We have already discussed elsewhere we need to handle deprecation in our CLI. We are pushing a lot of historical baggage -- for example LVM1 metadata support -- forward with no clear path to get rid of them. Is there a way to pass a (Deprecation)Warning from server to client? Seems DBus has no mechanism to deprecate a method, or particular use case. What options we have if we want to change anything in a backward incompatible way[1]? 1. To create a com.redhat.lvmdbus2, and document lvmdbus1 is Deprecated. 2. To start a lvmdbusd in a strict mode returning errors (useful for development/testing), and keep compatibility when in relaxed mode (useful for production) - see commit: [1] I think we should not be changing behavior, only becoming more strict like in this case and returning error. For now I have implemented the strict checking here: https://sourceware.org/git/?p=lvm2.git;a=commitdiff;h=c5d990d6f604d199798318e8cd5884a68e7776f3 We could also raise DeprecationWarning, but it will show in dbusd logs, not clients', so I think we should drop the second change: https://sourceware.org/git/?p=lvm2.git;a=commitdiff;h=c8981f814fc841f8d4b39d629df08ae8a9d8cecf Re: assert - yes, it should happen only if service does something wrong. It was protected by DBusError, and if we apply the strict checking patch, it does send an empty list down to _vg_reduce.

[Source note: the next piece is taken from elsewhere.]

{"material": "Fm-3m CsF(110) on Pmc2₁ AlInN₂(100) [wurtzite (11-20)]", "family": "junctions of semiconductors and insulators", "design": {"substrate": "AlInN2", "film": "CsF", "fit": 1}, "method": "One abrupt interface between two stoichiometric slabs in vacuum, at 0 K, with the film strained to the substrate. Indices are on the axes of each space group's standard setting. Each crystal was relaxed beforehand in r²SCAN+rVV10 in VASP. The learned potential PET-MAD ranked its faces and endings, and with D3 chose the arrangement, and but for magnetic metals and some other magnets set the film's thinning and inner displacements and each slab's far face, which DFT holds as they are. r²SCAN+rVV10 in our DFT code (PAW, 480 eV, dipole correction) relaxed up to 6 Å on each side of the interface, and the same atoms of each slab alone, for up to three pairs of endings. The values are those of the pair with the highest work of separation less the cost of its two cuts, which is the potential's less what the bare slabs gain in DFT. Band edges are those of the unstrained bulk crystals in HSE06, plus any spin–orbit shift from r²SCAN in VASP, lined up by the atoms' potentials in each slab's middle, and followed to the interface along any field there.", "check_against_measurements": {"summary": "The valence offsets were compared with published measurements on 103 pairs, whatever face was measured, and the conduction offsets on 40, many of them derived from measured gaps. They were 0.91 and 0.93 eV off (root mean square). Half of the valence offsets were within 0.38 eV, but 19 missed by over 1 eV, and the worst by 3.9 eV. Sorted afterwards, those with a face that is said to be made neutral by a partly filled plane, or with a warning of a field, did no better than predicting no change, and those with a gap of over 6 eV were about 1.2 eV off. The work and the dipole are unchecked. About a fifth of the library was added after this comparison: most of its magnets, ordered alloys and semimetals, every crystal of over 24 atoms, and those with Pr, Nd or a noble gas.", "properties": {"valence offset": {"bar": "missed, with a mean error in a change of 0.92 eV, against a bar of 0.35 and 1.76 for predicting no change", "least_change_taken_as_resolved": "0.95 eV"}, "conduction offset": {"bar": "missed, with a mean error in a change of 0.70 eV, against a bar of 0.35 and 1.42 for predicting no change", "least_change_taken_as_resolved": "0.95 eV"}}}, "known_limit": "Our DFT code often warns that a k-mesh, which is shifted off Γ, lacks the crystal's symmetry. For 107 bulk crystals with that warning, the HSE06 gaps were within 0.1 eV of VASP's. Its effect on the slabs is untested.", "warnings": ["Under this face, AlInN₂'s ordered cell has planes with unlike shares of In and Al, where a random alloy's are alike. So its bare levels and the values belong to this ordering and ending, and needn't be the alloy's.", "AlInN₂ is a small ordered cell, which stands for a crystal whose mixed atoms are usually disordered. Its gap and band edges may differ from a random one's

I asked around and the way to deprecate is document it and then after a suitable amount of time has passed remove it. However, you cannot deprecate something until you have a suitable replacement for it. I pushed an upstream correction for this. https://sourceware.org/git/?p=lvm2.git;a=commitdiff;h=192d142e1cd38c1593ec76502d8424997ec01ec8 We don't need to worry about checking for invalid combinations in the service as lvm command line is doing this already in older versions and newer versions. This change preserves API behavior with old and new versions of lvm.